Bandicoot' looks out for saviour

Start-up struggles to take new orders due to space crunch for manufacturing facility.

Update: 2018-05-22 20:46 GMT
The product had received national and international attention as a solution to end manual scavenging.

THIRUVANANTHAPURAM: Chief minister Pinarayi Vijayan is projecting Bandicoot, the utility hole cleaning robot as a Kerala startup success story. But the startup is struggling to get a suitable space for its manufacturing facility. On Tuesday, finance minister Thomas Isaac took to the Facebook to highlight their plight.  “The state still has some inherent hurdles that deny the deserving support to successful startups,” he wrote on his FB wall. He also said that the government should immediately create built-up spaces with modern facilities to give the necessary support to the start-ups.

The chief minister posted a video on Bandicoot on his official Facebook page on Monday and highlighted it as an instance of the state’s support to development initiatives. Genrobotics, started by nine young engineers, developed robot formally rolled out by the CM on February 26.  It is now being used for cleaning Kerala Water Authority sewerage system. The product had received national and international attention as a solution to end manual scavenging. It also received many enquiries.  But the startup is unable to gear up its activities over the last three months with no suitable space to build them.

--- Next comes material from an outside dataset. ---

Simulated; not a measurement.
{"formula": "Ba8ZrTi7O24", "space_group": "I4mm", "property": "electronic permittivity and Born charges", "method": {"name": "HSE06 perturbation theory, with the ions held, on the structure from r²SCAN", "program": "dft", "known_error": "In our tests of HSE06 on 19 crystals without moments, the electronic permittivity was typically 2% from the measured one, and at worst 35% too low."}, "notes": ["The indices and the reflectance, at normal incidence, hold well below the gap and above the vibrations, and the polarisability is by Clausius and Mossotti's relation. A single permittivity is a mean over directions, and the single index and the reflectance follow from the mean electronic permittivity. The principal indices are listed lowest first, and the birefringence is their spread.", "Tensors have x along a and y in the plane of a and b, and a Born tensor is that of the atom at its site's listed position, with a row for each direction of the field. An element's sites are numbered in the structure's order.", "The remaining notes are on the crystal's structure and ground state.", "The gap in r²SCAN is typically 20 to 30% too narrow, by our tests."], "caution": "Some of these results are doubtful; see the notes after them.", "values": {"electronic_permittivity": 4.92, "refractive_index": 2.22, "principal_refractive_indices": [2.164, 2.244, 2.244], "birefringence": 0.079, "reflectance_below_the_gap": 0.143, "electronic_polarisability_Å3_per_formula_unit": 71.3, "electronic_permittivity_tensor": [[5.03, 0, 0], [0, 5.03, 0], [0, 0, 4.68]], "born_charges_e": [{"site": "Ba1", "mean": 2.75, "tensor": [[2.71, -0.02, -0.06], [-0.02, 2.71, -0.06], [0, 0, 2.84]]}, {"site": "Ba2", "mean": 2.74, "tensor": [[2.72, 0, 0.06], [0, 2.72, 0.06], [0.1, 0.1, 2.79]]}, {"site": "Zr", "mean": 6.39, "tensor": [[6.52, 0, 0], [0, 6.52, 0], [0, 0, 6.12]]}, {"site": "Ti1", "mean": 6.19, "tensor": [[6.52, 0, 0], [0, 6.52, 0], [0, 0, 5.52]]}, {"site": "Ti2", "mean": 6.3, "tensor": [[6.64, 0, 0], [0, 6.64, 0], [0, 0, 5.62]]}, {"site": "Ti3", "mean": 6.37, "tensor": [[6.61, 0, 0], [0, 6.61, 0], [0, 0, 5.89]]}, {"site": "Ti4", "mean": 6.02, "tensor": [[6.22, 0, 0], [0, 6.54, 0], [0, 0, 5.31]]}, {"site": "Ti5", "mean": 6.13, "tensor": [[6.6, 0, 0], [0, 6.48, 0], [0, 0, 5.31]]}, {"site": "O1", "mean": -2.81, "tensor": [[-1.94, 0, 0], [0, -1.94, 0], [0, 0, -4.54]]}, {"site": "O2", "mean": -2.89, "tensor": [[-1.92, 0, 0], [0, -1.92, 0], [0, 0, -4.84]]}, {"site": "O3", "mean": -2.97, "tensor": [[-2.09, 0, 0], [0, -2.09, 0], [0, 0, -4.73]]}, {"site": "O4", "mean": -2.86, "tensor": [[-2.06, 0, 0], [0, -2.06, 0], [0, 0, -4.46]]}, {"site": "O5", "mean": -2.74, "tensor": [[-1.84, 0, 0], [0, -1.98, 0], [0, 0, -4.39]]}, {"site": "O6", "mean": -2.7, "tensor": [[-1.97, 0, 0], [0, -1.86, 0], [0, 0, -4.26]]}, {"site": "O7", "mean": -3.06, "tensor": [[-5.23, 0, -0.02], [0, -1.96, 0], [0.01, 0, -1.98]]}, {"site": "O8", "mean": -3.08, "tensor": [[-5.27, 0, -0.04], [0, -2.07, 0], [-0.03, 0, -1.9]]}, {"site": "O9", "mean": -3.09, "tensor": [[-5.3, 0, -0.04], [0, -2.08, 0], [-0.04, 0, -1.89]]}, {"site": "O10", "mean": -3.05, "tensor": [[-5.1, 0, -0.11], [0, -2.07, 0], [-0.15, 0, -1.98]]}]}, "structure": {"cell": {"a": 8.01, "c": 16.438}, "sites": [["Ba", "8c", 0.2455, 0.2455, 0], ["Ba", "8c", 0.2481, 0.2481, 0.2528], ["Zr", "2a", 0, 0, 0.6266], ["Ti", "2a", 0, 0, 0.1312], ["Ti", "2a", 0, 0, 0.3795], ["Ti", "2a", 0, 0, 0.8773], ["Ti", "4b", 0, 0.5, 0.1321], ["Ti", "4b", 0, 0.5, 0.381], ["O", "2a", 0, 0, 0.2433], ["O", "2a", 0, 0, 0.4918], ["O", "2a", 0, 0, 0.7503], ["O", "2a", 0, 0, 0.9914], ["O", "4b", 0, 0.5, 0.2431], ["O", "4b", 0, 0.5, 0.4911], ["O", "8d", 0.2487, 0, 0.1222], ["O", "8d", 0.2489, 0, 0.3712], ["O", "8d", 0.2512, 0, 0.8719], ["O", "8d", 0.2592, 0, 0.6199]], "relaxed_in": "r²SCAN", "starting_structure": "an ordered model of a disordered alloy, made by putting other elements into a structure from the Materials Project or the Crystallography Open Database and relaxing it with the learned potential PET-OMat"}, "ground_state": {"method": "r²SCAN", "program": "dft", "energy_above_hull_meV_per_atom": 5, "magnetic_order": "none"}, "notes_on_the_results": {"notes": ["The structure's stability wasn't tested in HSE06. In r²SCAN a vibration at Γ is imaginary, at 181i cm⁻¹."]}, "run_times": {"this_property": ["HSE06 single point (40 atoms, 16 k-points): 58 s on 16 vCPUs (AMD EPYC).", "HSE06 DFPT permittivity and Born charges with their ground state (40 atoms, 16 k-points): 11 min on 32 vCPUs (AMD EPYC).", "Together these used 6.2 vCPU-hours."]}}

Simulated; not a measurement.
{"formula": "LaY3In4", "space_group": "Pmma", "property": "relaxed structure and formation energy", "method": {"name": "r²SCAN", "program": "dft", "known_error": "On alloys and other crystals with few anions or none in our tests, it missed measured formation enthalpies by 0.05 eV per atom and volumes by 1.5% on average. Its competing phases and elements may have used any of our builds. Put on one zero, their energies agreed within 0.13 meV per atom in nine of ten, but about one magnetic run in fifty ended in another state."}, "notes": ["A learned potential took the relaxation's first steps, and DFT finished it. No distortion of lower symmetry was looked for, except any that an order of spins or orbitals brings, so the crystal may be unstable against one.", "The hull is built from a list of measured and predicted phases of these elements, in the same method. Most of those were relaxed by a learned potential and then loosely by DFT, which in a few left the potential's cell as it was.", "In our tests the cohesive energies of 22 transition metals missed by 0.4 eV per atom on average, and a compound carries its elements' errors in proportion.", "The states at the Fermi level are averaged over about 0.1 eV.", "A label such as Y1 counts that element's sites, in the structure's order.", "The formation energy is relative to double hcp La, hcp Y (ferromagnetic in r²SCAN, unlike the real metal; the moments lower that metal by about 40 meV per Y atom) and tetragonal In.", "Our list of phases has no other structure of this formula, so none was compared."], "caution": "Some of these results are doubtful; see the notes after them.", "structure": {"cell": {"a": 10.853, "b": 7.249, "c": 5.586}, "sites": [["La", "2a", 0, 0, 0], ["Y", "2b", 0, 0.5, 0], ["Y", "2e", 0.25, 0, 0.4234], ["Y", "2f", 0.25, 0.5, 0.4096], ["In", "4h", 0, 0.264, 0.5], ["In", "4k", 0.25, 0.2635, 0.9025]], "relaxed_in": "r²SCAN", "before_relaxation": {"source": "a calculated one from the Alexandria database", "space_group": "Pmma", "cell": {"a": 10.879, "b": 7.372, "c": 5.534}, "sites": [["La", "2a", 0, 0, 0], ["Y", "2b", 0, 0.5, 0], ["Y", "2e", 0.25, 0, 0.4413], ["Y", "2f", 0.25, 0.5, 0.4296], ["In", "4h", 0, 0.2618, 0.5], ["In", "4k", 0.25, 0.2609, 0.9246]]}}, "values": {"formation_energy_eV_per_atom": -0.605, "energy_above_hull_meV_per_atom": 30, "cohesive_energy_eV_per_atom": 3.84, "band_gap_eV": 0.0, "states_at_fermi_level_per_eV_per_atom": 0.49, "unenhanced_sommerfeld_coefficient_mJ_per_K2_per_mol_of_atoms": 1.15, "density_g_per_cm3": 6.54, "volume_Å3_per_atom": 27.47, "magnetic_order": "ferromagnetic", "kind_of_order_is_decided_in_this_method": false, "net_moment_μB_per_formula_unit": 0.28, "dimensions_of_bonding": 3, "is_polar": false, "nearest_neighbours_Å": {"Y–In": 3.24, "La–In": 3.36}, "neighbours": {"La": "8 In (4 at 3.36 and 4 at 3.39 Å) and 4 Y (2 at 3.60 and 2 at 3.62 Å) [cuboctahedron]", "Y1": "8 In (4 at 3.26 and 4 at 3.28 Å), 2 Y at 3.55 Å and 2 La at 3.62 Å [cuboctahedron]", "Y2": "8 In (2 at 3.29, 4 at 3.35 and 2 at 3.48 Å), 2 La at 3.60 Å and 2 Y at 3.63 Å [anticuboctahedron]", "Y3": "8 In (2 at 3.24, 4 at 3.25 and 2 at 3.31 Å) and 4 Y (2 at 3.55 and 2 at 3.63 Å) [anticuboctahedron]", "In1": "6 Y (2 at 3.25, 2 at 3.28 and 2 at 3.35 Å), 2 La at 3.39 Å and 3 In (1 at 3.42 and 2 at 3.52 Å)", "In2": "6 Y at 3.24 to 3.48 Å, 2 La at 3.36 Å and 3 In (1 at 3.43 and 2 at 3.52 Å)"}, "lowest_mixture_of_other_formulas": [{"formula": "YIn", "space_group": "Cmcm", "share_of_atoms": 0.536, "formation_energy_eV_per_atom": -0.621, "structure_is_by_analogy": true}, {"formula": "La2Y3In4", "space_group": "P2_1/c", "share_of_atoms": 0.321, "formation_energy_eV_per_atom": -0.635, "structure_is_by_analogy": true}, {"formula": "La3In5", "space_group": "Cmcm", "share_of_atoms": 0.143, "formation_energy_eV_per_atom": -0.686, "structure_is_by_analogy": true}], "energy_above_that_mixture_meV_per_atom": 30}, "notes_on_the_results": {"notes": ["The YIn in the mixture lies 17 meV per atom below a measured form, which is in space group Pm-3m (COD 1539397).", "The relaxed crystal is itself among the listed phases, one from Alexandria.", "The magnetic order is undecided, since the lowest states are too close to rank with confidence. DFT often gives a metal weak moments that the real one lacks, so this one's may not be real."]}, "run_times": {"relaxation_and_ground_state": ["The learned potential PET-MAD, first guess at the structure, which DFT may not use (16 atoms): 12 s on 4 vCPUs (AMD EPYC).", "r²SCAN single point, 3 runs (16 atoms): from 20 s (80 k-points, light settings) to 39 s (24 k-points, spin-polarised) on 4 vCPUs (AMD EPYC), summing to 84 s.", "r²SCAN single point, 10 runs: from 12 s (16 atoms, 210 k-points) to 93 s (32 atoms, 48 k-points, spin-polarised, light settings) on 16 vCPUs (AMD EPYC), summing to 7.1 min.", "r²SCAN relaxation (16 atoms, 96 k-points, 5 steps): 20 s on 16 vCPUs (AMD EPYC).", "r²SCAN single point with band energies (16 atoms, 210 k-points, bands at 126 k-points, spin-polarised): 76 s on 16 vCPUs (AMD EPYC).", "Together these used 2.4 vCPU-hours."]}}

It needs about 2,000 square-feet built-up space at the earliest to take the orders. 
They approached Kerala Industrial Infrastructure Development Corporation (Kinfra) for the space of a defunct unit at Apparel Park, Kazhakuttom.  As they went ahead with paper works, the firm which was earlier using that space moved court and stalled the allocation. Now Kinfra authorities have suggested an alternative space, but not a built-up one. 

Though the Kerala Financial Corporation offered to finance, that procedure also got held up by the delay in obtaining land. “We need a manufacturing facility at once and take up more orders," said Genrobotics chief executive officer Vimal Govind. "Though we had received many serious enquiries from different states, we could not give any commitments. Pricing also depends on the manufacturing facility.”

He said they got good support form the government in launching the product and hoped to resolve the space issue soon.  The team is now working from a temporary space provided by the KWA and depending on local manufacturers for components for a new unit of Bandicoot for Tamil Nadu. Kinfra managing director K. A. Santosh Kumar told DC that he was in talks with the startup team on allotting a vacant space. But Genrobotics is yet to decide on it.